On a trail run this week, I encountered two women blocking the narrow single-track path. “There’s a rattlesnake up ahead,” one whispered. “Coiled and ready to strike.”
Snakes on an Arizona trail aren’t unusual. But normally there’s no advance warning. I leap over them, the surge of adrenaline fueling me forward.
It’s not always like this.
My caregiving life involves planning: appointments, activities, lunch dates. But as a writer, in the increasing moments when I release outcomes to the Universe with all the magic of a child blowing bubbles in the wind, I can write fearlessly, submitting stories formerly challenged by self-doubt; joining a writing class that before had seemed an unattainable goal; summoning the courage to participate in a reading of my work.
A few years ago, my teenage nieces dared me to jump off the ferry pier on the island where my father lives. It was a long drop from wharf to water, the cold Atlantic churning below. Unthinking, I dove in.
Sometimes, life is like this.
Yesterday, we went for a walk, my mother and I. We had just finished lunch in the main dining room of the senior home, one of her favorite things to do.
“This is a horrible place,” my mother says, the chocolate cake from moments ago long forgotten. “You can’t imagine what happens here.”
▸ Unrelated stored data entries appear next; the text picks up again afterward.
Ta–Zr–Bi–O glass (21.9 at.% Ta, 6.3 at.% Zr, 1.8 at.% Bi and 70 at.% O) was studied in ML-DFT (r2SCAN) (remark: a learned potential made the glass), where its static relative permittivity εr equals 20.3.

Within ML-r2SCAN with HSE06 band edges, YNi3 on an AlN(0001) substrate (remark: this method failed a lab check) is found to have a Schottky barrier height for electrons of 2.93 eV.

Within ML-hybrid DFT (HSE06), a vanadium atom occupying a Zn lattice site in Cu6Zn3Sn3Se4S8 in Cm, #8 (remark: further charges may be stable) is found to have a (+1/0) donor level above the valence band of 0.64 eV.

Within ML-r2SCAN+rVV10, the Pb(100)/ML Sb2Te3 junction is found to have an unrelaxed work of adhesion of 0.40 J/m2.

AlTiNbO6 in C2, #5 was studied in ML-DFT (r2SCAN), where its E_f equals -3.14 eV per atom.

Hf5VSi4 in P4/m, #83 was studied in ML-DFT (r2SCAN), where its shear elastic modulus equals 112 GPa.

Within ML-DFT (r2SCAN), ThMoN3 in P1, #1 is found to have an effective mass of holes of 1.60 m₀.

Within ML-DFT (r2SCAN), the (01-11) facet of LuPtCdGa in P-3m1, #164 is found to have a specific surface energy of 1.21 J/m2.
{"compound": "a-SiO₂/a-HfO₂ (oxide layer: 75% Tc + 25% Al)", "method": "ML-DFT-r2SCAN", "remark": "a learned potential made the glass; this method failed a lab check; the HfO2 is largely crystalline", "threshold shift [V]": -0.10}
{"compound": "(011̄5)-oriented YCuMgO₃ surface", "space_group": "R3m, rhombohedral", "system": "from the bulk band edges", "method": "ML-DFT-r2SCAN", "ionization potential [eV]": 4.3}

Estimates from a network trained on simulations for known or invented materials (not calculations)

Calculations on Cu2AuZn5 in Fmmm with ML-DFT-r2SCAN yield a predicted electronic band gap of 0.00 eV.
With ML-DFT-r2SCAN, we obtain for ErZn12 on N-terminated diamond(001) an interfacial energy σ of 2.75 J m-2.
Calculations on Cr2BiWF13 in Cm with ML-r2SCAN+U yield a ΔH_f of -2.79 eV per atom.
With ML-DFT-r2SCAN, we obtain for LaWO4I in C2/m a CBM effective mass of 1.94 m_0.
With ML-DFT-r2SCAN, we obtain for the MgBe4 (100) surface in Pnma an E_vac − E_F of 3.82 eV.
With ML-DFT-r2SCAN, we obtain for Li13P4N10Cl3 in Fm-3m a m_h of 2.30 m_0.
Calculations on GaAs0.1875P0.8125/Hg0.0625Cd0.9375S0.8125Se0.0625Te0.125 on Sn(001) with ML-HSE06 with spin–orbit coupling (remark: this method failed a lab check) yield a band offset VBM(GaAs0.1875P0.8125) − VBM(Hg0.0625Cd0.9375S0.8125Se0.0625Te0.125) of 0.84 eV.
Calculations on Ni2CoAl2Ge in P4/mmm with ML-DFT-r2SCAN yield a G of 72 GPa.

Output of a DFT surrogate for known or invented materials (not calculations)

Q: What does ML-r2SCAN meta-GGA give for monoclinic Sc<sub>4</sub>Rb<sub>2</sub>O<sub>7</sub> (C2/c, #15)?
A: The electron effective mass is 1.55 m0.

Task: estimate the ML-r²SCAN+U result for triclinic Fe<sub>5</sub>TaP<sub>6</sub>O<sub>24</sub> (P1, #1).
Answer: electron effective mass 27.3 m0

Q: What does ML-r²SCAN+U give for Ca2Cu[B(OH)4]2(OH)4 (P-1)?
A: The electron effective mass is 30 m0.

Q: What does ML-r²SCAN+rVV10 give for triclinic Au<sub>3</sub>PbEu<sub>2</sub>Sr<sub>2</sub>Cl<sub>25</sub> (P1, #1)?
A: The electron effective mass is 16.6 m0.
At the ML-r2SCAN level, LaGa$_{2}$ (Fd$\bar{3}$m) shows a phonon-limited resistivity at 300 K of 55 μΩ cm.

Estimates, from a fitted model

# ML-estimated shear modulus [GPa]; ML-estimated bulk modulus B [GPa]; ML-estimated formation enthalpy [eV/at.]
CuSi, 60 120 -0.04
Sm0.97Er0.03F3, 46.2 90 -4.41
molybdenum monocarbide (P-6m2), 252 360 -0.21
Mn0.9Co0.1, 74 110 -0.08
Al0.32In0.48Co6.32W0.88, 86 200 -0.02
F-43m Zn0.98Cd0.02TiNi2Sb2, 51 100 -0.51
As2MgSn, 23.6 54 -0.37
Zr3V2, 22.7 100 -0.05
DyCoB4, 159 200 -0.64
LaB5.99Se0.1, 122 170 -0.56
LiGdAs, 43.1 63 -1.17
Zn4Ag, 31.3 90 -0.07
Na2Si2SnO7, 44.8 80 -2.63
Mn0.1Cd0.9, 18.6 57 0.01
Dy2S2.1O0.9, 45.4 100 -2.91
Ti2.4Mn0.6, 47.4 120 -0.09
Bi16Se9, 18.8 45 -0.19
Co3GeC2, 98 210 0.02
SrFe2B4O10, 61 130 -2.51
KBaF3, 19.4 40 -3.67
Eu6ZrS2O17, 49.0 120 -3.03
Ag6Te6B4S9, 9.9 22 -0.20
Ti0.6638Te0.2213Cr0.112O0.0018, 59 120 -0.48
MnTiNi2Sb2, 53 100 -0.47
ML-r²SCAN with HSE06 band edges predicts that TiPt8 on AlN(10-10) (remark: this method failed a lab check) has a Schottky barrier Φn of 3.07 eV.
ML-r²SCAN with HSE06 band edges gives InGaAs2 (001) with a V3Pt overlayer (remark: this method failed a lab check) a Schottky barrier Φn of 0.03 eV.
ML-r²SCAN with HSE06 band edges gives Be5Au on Si(110) (remark: this method failed a lab check) a Schottky barrier Φn of 0.58 eV.
ML-r²SCAN with HSE06 band edges gives c-BN (110) with a Na overlayer (remark: this method failed a lab check) a Schottky barrier Φn of 1.32 eV.
ML-r²SCAN with HSE06 band edges gives AlGaN2 (0001) with a Ta5Sb4 overlayer (remark: this method failed a lab check) a Schottky barrier Φn of 1.24 eV.
ML-r²SCAN with HSE06 band edges predicts that CdSe (0001) with a Hf2Ni overlayer (remark: this method failed a lab check) has a Schottky barrier Φn of -0.51 eV.
ML-r²SCAN with HSE06 band edges predicts that GaN (10-10) with a CoSi overlayer (remark: this method failed a lab check) has a Schottky barrier Φn of 0.82 eV.
ML-r²SCAN with HSE06 band edges gives MgPd on GaAs(001) (remark: this method failed a lab check) a Schottky barrier Φn of 0.59 eV.
ML-r²SCAN with HSE06 band edges predicts that ZrAl3 on ZnO(0001) (remark: this method failed a lab check) has a Schottky barrier Φn of -0.76 eV.
ML-r²SCAN with HSE06 band edges predicts that SiGe (110) with a PdAs2 overlayer (remark: this method failed a lab check) has a Schottky barrier Φn of 0.75 eV.
ML-r²SCAN with HSE06 band edges gives Si (001) with an AuGa2 overlayer, with Er segregation (remark: this method failed a lab check; 4f levels left out) a Schottky barrier Φn of 0.37 eV.
ML-r²SCAN with HSE06 band edges predicts that Si (001) with a Ru2P overlayer, with Sc segregation (remark: this method failed a lab check) has a Schottky barrier Φn of 0.46 eV.
ML-r²SCAN with HSE06 band edges predicts that Si (001) with an YGa2 overlayer, with Sb segregation (remark: this method failed a lab check) has a Schottky barrier Φn of 0.19 eV.
ML-r²SCAN with HSE06 band edges gives InGaAs2 (110) with an Au2Ga overlayer (remark: this method failed a lab check) a Schottky barrier Φn of 0.13 eV.
ML-r²SCAN with HSE06 band edges gives Si (110) with a Hf5Si3 overlayer, with Ca segregation (remark: this method failed a lab check) a Schottky barrier Φn of 0.34 eV.
ML-r²SCAN with HSE06 band edges gives LaCu2 on AlGaAs2(110) (remark: this method failed a lab check) a Schottky barrier Φn of 0.78 eV.
ML-r²SCAN with HSE06 band edges gives AlGaN2 (10-10) with a Pd2As overlayer (remark: this method failed a lab check) a Schottky barrier Φn of 2.23 eV.
ML-r²SCAN with HSE06 band edges predicts that Si (111) with a Nb3Pt overlayer, with Ge segregation (remark: this method failed a lab check) has a Schottky barrier Φn of 0.45 eV.
ML-r²SCAN with HSE06 band edges gives 3C-SiC (110) with a Mg2La overlayer (remark: this method failed a lab check) a Schottky barrier Φn of 0.61 eV.
ML-r²SCAN with HSE06 band edges predicts that ZrRu2 on InP(001) (remark: this method failed a lab check) has a Schottky barrier Φn of 0.28 eV.
ML-r²SCAN with HSE06 band edges predicts that Ti3Ir on GaP(001) (remark: this method failed a lab check) has a Schottky barrier Φn of 1.04 eV.
ML-r²SCAN with HSE06 band edges predicts that GaN (10-10) with an AgZn overlayer (remark: this method failed a lab check) has a Schottky barrier Φn of 1.24 eV.
ML-r²SCAN with HSE06 band edges gives 3C-SiC (001) with a Hf5Si3 overlayer (remark: this method failed a lab check) a Schottky barrier Φn of 0.42 eV.
ML-r²SCAN with HSE06 band edges predicts that InP (001) with a Gd5Si3 overlayer (remark: this method failed a lab check; 4f levels left out) has a Schottky barrier Φn of 0.12 eV.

I’ve heard this almost as many times as I’ve heard what a wonderful place it is. And I’ve learned over the years to nod, smile and redirect when she experiences the extreme emotions of Alzheimer’s.
“Look at the beautiful marigold bush!” I point to the purple sage on the xeriscaped lawn. These days, we call most flowers “marigolds,” regardless of hue. The familiar memory erases her distress as swiftly as she shifts between reality and dementia.
Today, when I visit, the residents are listing famous heroes on the white board. We take a walk, my mother and I. She picks a few pink oleanders.
“What beautiful marigolds!” she says. “I love this place!”
When we return, we begin a new white board game with her friends, listing all the things they love about living here.
“Chocolate cake!” my mother yells out. “We haven’t had that in years!”
“I’m looking into a trans-Siberian adventure next spring,” he announces. Having travelled the US on a Greyhound bus and across Canada on a train recently, my 86-year-old father’s ready to go global.
Russia? Alone? Dad is impulsive and lives to defy, leaving doctors and daughter scratching their heads.
No stranger to spontaneity, I’ve lived a life of rash decisions. Things changed in sobriety. I’m suddenly the responsible parent to a mother with Alzheimer’s and a rebellious teenage father.
To quell his wanderlust, I suggest a European river cruise. Three glossy brochures later, he was sold. But none of his friends was up for the trip.
Cruises aren’t my thing. Cramped in a tiny cabin? A boatload of seniors? Cringe-worthy.
Pushing aside preconceptions, I’ll accompany him on this trip of a lifetime. Because in the end, no one should be alone.